The biggest problem isn’t debt, but a steel factory. In Clarington, there’s American Heavy Plate Solutions, which signed a 30-year lease in 2018. They are now suing Bitdeer, claiming that the AI data center construction will disrupt shared electricity, roads, railways, and communication lines. They are asking the court to issue a permanent injunction. Clarington accounts for 42% of the pipeline under construction. If delayed, the entire timeline must be rewritten.
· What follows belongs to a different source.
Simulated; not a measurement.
{"material": "amorphous Sb₆₀Se₃₀Te₁₀", "nominal_atomic_percent": {"Sb": 60.0, "Se": 30.0, "Te": 10.0}, "how_its_cells_were_made": "A learned potential (a NEP) cooled 6 melts of about 100 atoms (starting temperature 1200 K) at 0.7 to 2.1 K/ps, under 0.3 GPa, and another, PET-MAD, annealed them. VASP, in r²SCAN+rVV10 without spin, then relaxed each glass's atoms and volume at 0 K. The melts were cooled under a load, which was chosen to bring six trial glasses near their measured densities. So fast a quench leaves more disorder than a real glass has, and the composition may really crystallise or unmix.", "cell": "Number 3 of 5. One cell's values scatter about the glass's.", "atoms_in_the_cell": {"Sb": 60, "Se": 30, "Te": 10}, "structure": {"method": "A learned potential's quench, last relaxed in r²SCAN+rVV10 by our DFT code.", "cubic_cell_side_angstrom": 14.673, "positions_angstrom": {"Sb": [[1.69, 11.97, 14.42], [10.95, 7.25, 13.08], [7.48, 13.06, 11.73], [0.1, 4.84, 11.25], [7.21, 10.03, 8.64], [10.98, 10.61, 1.13], [4.48, 0.77, 9.8], [1.32, 6.98, 7.69], [3.98, 11.04, 10.66], [13.63, 1.6, 0.79], [1.8, 3.02, 8.01], [3.51, 6.44, 3.98], [12.38, 2.41, 3.3], [8.66, 8.86, 11.0], [2.61, 13.76, 8.32], [11.61, 14.12, 9.44], [1.83, 2.18, 3.65], [10.92, 5.22, 9.94], [0.21, 0.64, 8.64], [7.39, 7.95, 6.6], [5.97, 12.88, 9.37], [14.45, 8.77, 10.77], [7.32, 5.27, 4.59], [5.67, 12.22, 13.8], [13.23, 2.43, 11.89], [13.18, 5.53, 14.07], [9.17, 4.99, 12.29], [10.22, 7.81, 1.14], [3.88, 12.95, 4.17], [8.56, 1.01, 12.08], [10.7, 0.04, 2.88], [6.19, 3.24, 12.98], [10.06, 8.85, 6.13], [13.09, 7.7, 1.34], [6.02, 9.53, 4.52], [4.99, 3.77, 5.65], [7.89, 3.46, 2.27], [4.47, 5.08, 11.47], [10.8, 6.6, 4.43], [13.61, 11.41, 7.57], [3.87, 8.55, 0.24], [13.45, 7.77, 4.2], [1.74, 9.78, 3.45], [9.06, 12.36, 6.23], [9.33, 4.52, 7.59], [6.09, 1.78, 7.55], [14.11, 12.6, 12.55], [0.7, 0.53, 11.51], [2.48, 3.04, 10.81], [10.46, 1.94, 6.99], [11.54, 13.58, 5.47], [7.17, 14.26, 5.15], [3.7, 4.33, 0.85], [11.12, 14.31, 12.31], [14.23, 4.75, 8.41], [10.09, 11.57, 12.13], [5.91, 6.34, 9.09], [11.39, 3.27, 14.36], [6.12, 0.17, 1.06], [14.38, 13.13, 3.07]], "Se": [[3.93, 2.25, 14.0], [10.29, 4.48, 1.85], [6.05, 6.94, 2.96], [3.57, 8.59, 5.43], [2.17, 7.28, 1.82], [12.5, 13.69, 1.07], [1.64, 11.96, 5.05], [1.95, 9.57, 13.44], [3.84, 10.63, 2.07], [10.02, 7.63, 9.2], [5.39, 11.75, 6.0], [8.93, 11.56, 14.47], [5.66, 9.99, 12.38], [11.65, 4.91, 6.17], [3.04, 6.01, 13.46], [0.45, 11.33, 10.49], [6.61, 4.89, 0.33], [2.1, 7.87, 10.27], [7.28, 6.79, 11.89], [7.29, 13.21, 2.73], [4.81, 9.1, 8.91], [8.98, 1.65, 4.76], [8.38, 1.17, 0.08], [11.63, 2.39, 9.86], [14.6, 10.91, 1.69], [3.59, 13.25, 12.66], [4.0, 5.43, 7.54], [11.41, 11.46, 8.93], [9.2, 0.04, 8.43], [12.59, 11.18, 5.11]], "Te": [[9.06, 10.46, 3.97], [0.8, 3.9, 1.54], [12.43, 10.11, 13.35], [13.5, 8.53, 7.96], [3.44, 0.45, 5.98], [1.87, 14.62, 1.83], [5.08, 1.99, 3.02], [14.27, 1.25, 5.13], [7.09, 3.57, 9.51], [0.52, 5.7, 4.98]]}}, "density": {"method": "The volume that VASP's r²SCAN+rVV10 gave after the learned potential's quench.", "known_error": "It was about 4% under the measured density in 32 chalcogenide glasses and films.", "g_per_cm3": 5.76}, "thermal_conductivity": {"method": "Calculated by the harmonic theory of Allen and Feldman, in r²SCAN+rVV10 without spin, by our plane-wave PAW DFT code. That relaxed the cell's atoms again at its volume, to 0.003 eV/Å, and found its force constants by perturbation theory, at 300 eV and Γ. They were interpolated to 4×4×4 wavevectors. The long-ranged forces of the Born charges are left out in this cell, where the filled and empty levels at that k-point, which may be a defect's, lie within 0.5 eV, and the levels there are smeared by 0.05 eV. A mode's diffusivity sums its couplings to the others by the heat flux, and we gave that sum's delta function a Gaussian's standard deviation of 0.32 meV, which is four spacings of the lower half of the modes. The modes have Bose–Einstein statistics, and the structure is frozen at every temperature. Anharmonicity, the long free paths of sound waves, any electrons' heat and a film's interfaces are left out.", "known_error": "It usually reads low, and it failed its check on changes. For about 35 chalcogenide glasses and films at room temperature, it gave a median of about 0.75 of the measured value, and 0.6 to 1.15 for eight in ten. Most bulk selenides read about 0.7, as did Ge₂Sb₂Te₅, the best-measured film, while one laboratory's films and two Te-rich glasses mostly read high. It followed the changes among bulk Ge–Ga–Se glasses, but among like tellurides it did worse than assuming none. Other temperatures are unchecked, and many such glasses soften or crystallise below 600 K.", "cautions": ["Some of these results are doubtful; see the notes after them."], "at_300_k_w_per_m_k": 0.191, "along_x_y_and_z_at_300_k_w_per_m_k": [0.175, 0.228, 0.169], "by_temperature_w_per_m_k": {"100 K": 0.176, "150 K": 0.185, "200 K": 0.188, "250 K": 0.19, "300 K": 0.191, "400 K": 0.192, "500 K": 0.192, "600 K": 0.192}, "notes_on_the_results": {"cautions": ["In this cell, some interpolated modes away from Γ are imaginary, and are left out."]}}, "notes_on_the_results": {"remarks": ["3 of the 6 melts showed Bragg peaks at first, and ended amorphous only when cooled again, faster.", "One melt gave no relaxation. The relaxation stalled."]}, "run_times": ["r²SCAN+rVV10 relaxation, perturbation theory and Allen–Feldman sums in our DFT code (100 atoms): 1,076 s on 16 vCPUs (AMD EPYC)."]}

So, this is basically a high-wire act. Wu Jihan is buying this window with billions of dollars. He’s waiting for AI revenue to chase the debt. If everything goes smoothly: Tydal is operational by late 2026, Clarington wins in court and construction begins in 2027, and by 2028-2029, both core assets are fully operational with revenues approaching billions. When the first bonds mature in 2029, holders will see the stock price and likely choose to convert to equity rather than cash. But if the Clarington lawsuit drags on for two years, Tydal is delayed, GPU utilization remains at 41%, and the 2029 debt matures with insufficient cash—then forced refinancing, ongoing dilution, and higher conversion thresholds will make it even harder to reach their targets.
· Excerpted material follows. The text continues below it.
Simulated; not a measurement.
{"series": "Core levels of the products of the adsorption of the halogens on Ru(0001), with a full layer of H in fcc hollows", "what_changes": "the halogen", "about": "These values are gathered from the members' own records, and the series may have further members that aren't given here. A pair of members is compared in the methods that have both. The methods disagree on it if two put it in opposite orders, each by more than any stated margin, and it's otherwise too close to tell if one is within that margin. Signs are counted likewise. A percentage is null where the mean size is within the margin. Agreement between methods doesn't show that they're right.", "quantities": [{"quantity": "shift of the named atom's line from the free molecule's, in eV", "methods_and_checks": ["Plane-wave PAW DFT in VASP 6.6.1, as the difference of total energies with and without a core hole, corrected on a surface for the hole's periodic images. Each functional takes the same structure, which r²SCAN+rVV10 in our DFT code relaxed, mostly from a learned potential's proposal. Each element's binding energies are tied to one measured line, so the functionals' agreement on their size shows little, and it's their changes between members that test them. A member with unlike atoms of an element gives the sort that its note names. Outside metals each face has its own zero, its vacuum level, so a change of binding energy between faces includes that of their potentials, and spectra wouldn't show it as it stands. Members can differ in their site and coverage, and their own records have the known errors."], "members": [{"member": "F2", "note": "1s of F, bonded to 3 Ru of the surface; counted from free F2's F bonded to F; its sort is unchecked against measurements", "r²SCAN": -8.55, "RPBE": -8.68, "PBEsol": -8.5}, {"member": "Cl2", "note": "2p3/2 of Cl, bonded to 3 Ru of the surface; counted from free Cl2's Cl bonded to Cl", "r²SCAN": -4.33, "RPBE": -4.33, "PBEsol": -4.11}, {"member": "Br2", "note": "3d5/2 of Br, bonded to 3 Ru of the surface; counted from free Br2's Br bonded to Br", "r²SCAN": -3.49, "RPBE": -3.45, "PBEsol": -3.29}], "agreement": {"margin": 0.1, "all methods": {"on_each_member's_sign": {"agree": 3, "disagree": 0}, "on_each_pair's_order": {"agree": 3, "disagree": 0}}, "RPBE against r²SCAN": {"on_each_member's_sign": {"agree": 3, "disagree": 0}, "on_each_pair's_order": {"agree": 3, "disagree": 0}, "mean_difference": -0.03, "mean_absolute_difference_as_percent_of_the_mean_size": 1.0, "mean_absolute_difference_in_changes_between_members_as_percent_of_their_mean_size": 3.4}, "PBEsol against r²SCAN": {"on_each_member's_sign": {"agree": 3, "disagree": 0}, "on_each_pair's_order": {"agree": 3, "disagree": 0}, "mean_difference": 0.157, "mean_absolute_difference_as_percent_of_the_mean_size": 2.9, "mean_absolute_difference_in_changes_between_members_as_percent_of_their_mean_size": 3.4}}}, {"quantity": "shift from the substrate's own line, of a surface atom that the species has changed, in eV", "methods_and_checks": ["Plane-wave PAW DFT in VASP 6.6.1, as the difference of total energies with and without a core hole, corrected on a surface for the hole's periodic images. Each functional takes the same structure, which r²SCAN+rVV10 in our DFT code relaxed, mostly from a learned potential's proposal. Each element's binding energies are tied to one measured line, so the functionals' agreement on their size shows little, and it's their changes between members that test them. A member with unlike atoms of an element gives the sort that its note names. Outside metals each face has its own zero, its vacuum level, so a change of binding energy between faces includes that of their potentials, and spectra wouldn't show it as it stands. Members can differ in their site and coverage, and their own records have the known errors."], "members": [{"member": "F2", "note": "3d5/2 of surface Ru bonded to 2 H and 9 Ru, and to F of the species; its sort is unchecked against measurements", "r²SCAN": -0.12, "RPBE": -0.12, "PBEsol": -0.12}, {"member": "Cl2", "note": "3d5/2 of surface Ru bonded to 2 H and 9 Ru, and to Cl of the species", "r²SCAN": -0.12, "RPBE": -0.11, "PBEsol": -0.12}, {"member": "Br2", "note": "3d5/2 of surface Ru bonded to 2 H and 9 Ru, and to Br of the species", "r²SCAN": -0.14, "RPBE": -0.13, "PBEsol": -0.14}], "agreement": {"margin": 0.1, "all methods": {"on_each_member's_sign": {"agree": 3, "disagree": 0}, "on_each_pair's_order": {"agree": 0, "disagree": 0, "too_close_to_tell": 3}}, "RPBE against r²SCAN": {"on_each_member's_sign": {"agree": 3, "disagree": 0}, "on_each_pair's_order": {"agree": 0, "disagree": 0, "too_close_to_tell": 3}, "mean_difference": 0.00667, "mean_absolute_difference_as_percent_of_the_mean_size": 5.3, "mean_absolute_difference_in_changes_between_members_as_percent_of_their_mean_size": null}, "PBEsol against r²SCAN": {"on_each_member's_sign": {"agree": 3, "disagree": 0}, "on_each_pair's_order": {"agree": 0, "disagree": 0, "too_close_to_tell": 3}, "mean_difference": 0.0, "mean_absolute_difference_as_percent_of_the_mean_size": 0.0, "mean_absolute_difference_in_changes_between_members_as_percent_of_their_mean_size": null}}}]}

What’s interesting about all this: the mining industry always bets on the same thing—something in the future will be more expensive than current costs. Ten years ago, they bet on coin prices rising. Now, they bet on an explosion in demand for compute power. The object changes, but the logic of time arbitrage remains the same. Wu Jihan is basically buying the position of ‘whoever wins, has to pay my electricity.’ He’s not guessing which AI company will succeed; he’s just controlling the gateway. Amazon didn’t guess which internet company would win; they just rented servers to everyone. AT&T didn’t care what you said on the phone; as long as you made a call or not. The industry’s evolution is always one way: from selling products, to selling services, to collecting rent. The only difference is whether you walk there actively or are pushed by others. Wu Jihan bought this window with debt. Now he’s waiting for AI money to chase the speed of debt.